Dr. Moshe J. Bernstein ("Two Multivalent Readings in the Ruth Narrative" in Journal for the Study of the Old Testament 50 [1991], pp. 17-20) explains:
[T]he book of Ruth has a fourth chapter whose impact would be vitiated and whose very existence would be threatened if the third chapter ended with Boaz and Ruth consummating their relationship. The scene at the city gate would be a sham with Boaz tricking the other redeemer into relinquishing his rights to a woman who has already physically bound herself to Boaz. Considering the nobility of character shared by Ruth and Boaz, the dramatic tension would not be present, nor would the false ending in 4:4 have any force whatsoever. A careful reading of the narrative, therefore, convinces us that Ruth and Boaz cannot have been sexually intimate on the threshing floor.
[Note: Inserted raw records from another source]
Calculated properties

Pt(O2CH)(g) + e⁻ → Pt(g) + O2CH⁻(g)
functional: r2SCAN-D4//ωB97X-D3(BJ)
remark: not checked against measurements; a ground state's spin is unsure
thermodynamic threshold energy at 0 K: -0.20 eV

formation of the IrOI⁺/O⁻ ion pair in electron collisions with free IrO2I molecules
functional: r2SCAN-D4//ωB97X-D3(BJ)
remark: not checked against measurements; a ground state's spin is unsure
thermodynamic threshold energy at 0 K: 13.10 eV

dissociative electron ionisation of an isolated MoFCl molecule giving neutral MoCl, F⁺ and 2 outgoing electrons
functional: r2SCAN-D4//ωB97X-D3(BJ)
remark: not checked against measurements
thermodynamic threshold energy at 0 K: 22.65 eV

gas-phase ion-pair formation e⁻ + NEt2 → CH3CHNCH2CH3⁺ + H⁻ + e⁻, parent molecule: diethylaminyl radical
functional: B2GP-PLYP-D3(BJ)//ωB97X-D3(BJ)
remark: not checked against measurements
thermodynamic threshold energy at 0 K: 9.23 eV

gas-phase negative ion formation via e⁻ + LuF3 → LuF2⁻ + F
functional: r2SCAN-D4//ωB97X-D3(BJ)
remark: not checked against measurements
thermodynamic threshold energy at 0 K: 5.21 eV

the gas-phase dissociative electron attachment e⁻ + Ir(MeCp)(C2H4) → Ir(MeCp)⁻ + C2H4
functional: r2SCAN-D4//ωB97X-D3(BJ)
remark: not checked against measurements
thermodynamic threshold energy at 0 K: 1.90 eV

gas-phase dissociative ionization e⁻ + MoO2(OMe)2 → MoO(OMe)2 + O⁺ + 2 e⁻
functional: CCSD(T)//ωB97X-D3(BJ)
remark: not checked against measurements; some of this molecule's thresholds have a large triples correction; a ground state's spin is unsure
thermodynamic threshold energy at 0 K: 20.11 eV

gas-phase negative ion formation via e⁻ + CFClBrI → CFClBr⁻ + I
functional: r2SCAN-D4//ωB97X-D3(BJ)
remark: not checked against measurements
thermodynamic threshold energy at 0 K: -0.42 eV

gas-phase dissociative electron attachment e⁻ + Me2SO2 → CH3SO2 + CH3⁻, parent molecule: dimethyl sulfone
functional: r2SCAN-D4//ωB97X-D3(BJ)
remark: not checked against measurements
thermodynamic threshold energy at 0 K: 2.81 eV

fragmentation of an isolated Co(SiCl3)(CO)3 molecule into Co(SiCl3)(CO)2⁻ and CO upon electron attachment
functional: r2SCAN-D4//ωB97X-D3(BJ)
remark: not checked against measurements; the double hybrid and the other functionals disagree
thermodynamic threshold energy at 0 K: -0.84 eV

gas-phase ion-pair formation e⁻ + Ga(O)Me → GaMe⁺ + O⁻ + e⁻
functional: CCSD(T)//ωB97X-D3(BJ)
remark: not checked against measurements
thermodynamic threshold energy at 0 K: 10.94 eV

the gas-phase dissociative electron attachment e⁻ + MoF3Cl2 → MoF3Cl⁻ + Cl
functional: CCSD(T)//ωB97X-D3(BJ)
remark: not checked against measurements; some of this molecule's thresholds have a large triples correction
thermodynamic threshold energy at 0 K: -0.13 eV

the gas-phase dissociative electron attachment e⁻ + ReO2H → Re(O)H + O⁻
functional: PBE0-D3(BJ)//ωB97X-D3(BJ)
remark: not checked against measurements; a ground state's spin is unsure
thermodynamic threshold energy at 0 K: 5.36 eV

the gas-phase dissociative electron attachment e⁻ + RuO(OH) → Ru(OH)⁻ + O
functional: ωB97M-V//ωB97X-D3(BJ)
remark: not checked against measurements; a ground state's spin is unsure
thermodynamic threshold energy at 0 K: 4.24 eV

gas-phase negative ion formation via e⁻ + GeCl2(C2H4) → GeCl(C2H4) + Cl⁻
functional: r2SCAN-D4//ωB97X-D3(BJ)
remark: not checked against measurements
thermodynamic threshold energy at 0 K: -0.07 eV

the gas-phase ion-pair formation e⁻ + (SiH3)2O → SiH3⁻ + SiH3O⁺ (rearranged) + e⁻
functional: r2SCAN-D4//ωB97X-D3(BJ)
remark: not checked against measurements
thermodynamic threshold energy at 0 K: 10.27 eV

gas-phase dissociative electron attachment e⁻ + TiEt → Ti + C2H5⁻
functional: PBE0-D3(BJ)//ωB97X-D3(BJ)
remark: not checked against measurements; a ground state's spin is unsure
thermodynamic threshold energy at 0 K: 2.59 eV

gas-phase negative ion formation via e⁻ + SeO2Br2 → SeO2Br⁻ + Br
functional: PBE0-D3(BJ)//ωB97X-D3(BJ)
remark: not checked against measurements
thermodynamic threshold energy at 0 K: -2.84 eV

formation of the CBr⁺/H⁻ ion pair in electron collisions with free CHBr molecules
functional: r2SCAN-D4//ωB97X-D3(BJ)
remark: not checked against measurements; a ground state's spin is unsure
thermodynamic threshold energy at 0 K: 11.67 eV

dissociative electron ionisation of an isolated CaF2 molecule giving neutral CaF, F⁺ and 2 outgoing electrons
functional: PBE0-D3(BJ)//ωB97X-D3(BJ)
remark: not checked against measurements
thermodynamic threshold energy at 0 K: 23.25 eV

the gas-phase dissociative ionization e⁻ + Al(OH)3 → Al(OH)2 + OH⁺ + 2 e⁻
functional: PBE0-D3(BJ)//ωB97X-D3(BJ)
remark: not checked against measurements
thermodynamic threshold energy at 0 K: 18.22 eV

dissociative electron ionisation of an isolated NCO molecule giving neutral CN, O⁺ and 2 outgoing electrons, parent molecule: the neutral radical of the isocyanato ligand
functional: CCSD(T)//ωB97X-D3(BJ)
remark: not checked against measurements
thermodynamic threshold energy at 0 K: 19.19 eV

gas-phase dissociative ionization e⁻ + SiCl2(NEtMe) → SiCl(NEtMe) + Cl⁺ + 2 e⁻
functional: CCSD(T)//ωB97X-D3(BJ)
remark: not checked against measurements
thermodynamic threshold energy at 0 K: 15.51 eV

gas-phase negative ion formation via e⁻ + LaH2(NH2) → LaH(NH2)⁻ + H
functional: ωB97M-V//ωB97X-D3(BJ)
remark: not checked against measurements
thermodynamic threshold energy at 0 K: 2.34 eV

More serious, however, is the textual factor which could lead us to believe that what did not happen happened. It may, in fact, be the remote cause of the non-textual factor discussed above. The vocabulary of ch. 3 contains a number of words whose usage admits of double entendre: bo ('enter'; 4, 7 twice, 14), yada ('know'; 3, 4, 14), shakhav ('lie'; 4 thrice, 7 twice, 8, 13, 14), me-raglosav ('place of his feet'; 7, 14), gilah ('reveal'; 4, 7), and kanaf ('garment'; 9). In none of these cases does the word's primary function necessitate its sexual connotation (except according to those who read va-tishkav me-raglosav in that way), but there is little doubt that the accumulation of such terminology has an effect, intended by the author, upon the reader or the listener...
Takena lone, out of the context of the chapter, these ambiguous words could point to the occurrence of sexual activity, but the configuration of the words, the sense of the sentences which they form, points in the opposite direction...
The artistic function of the conflicting connotations of words versus sentences must be to furnish, on a level beyond the literal, the sense of the sexual and emotional tension felt by the characters in the vignette. The narrative tells us straight-forwardly that no sexual intercourse has taken place on the threshing floor, that final resolutions await the scene at the city gate. All the while, however, the vocabulary of the scene indicates that it might have, that the atmosphere was sexually charged. Thus the ambivalence. The words point, beneath, the surface, to the might-have-been which the characters felt might be, while the combinations of the words emphasize the opposing reality. The author of Ruth is relying upon ambiguity of language to depict the tension of emotion, enabling him to convey the atmospherics of the scene without digressing from his narrative to describe them.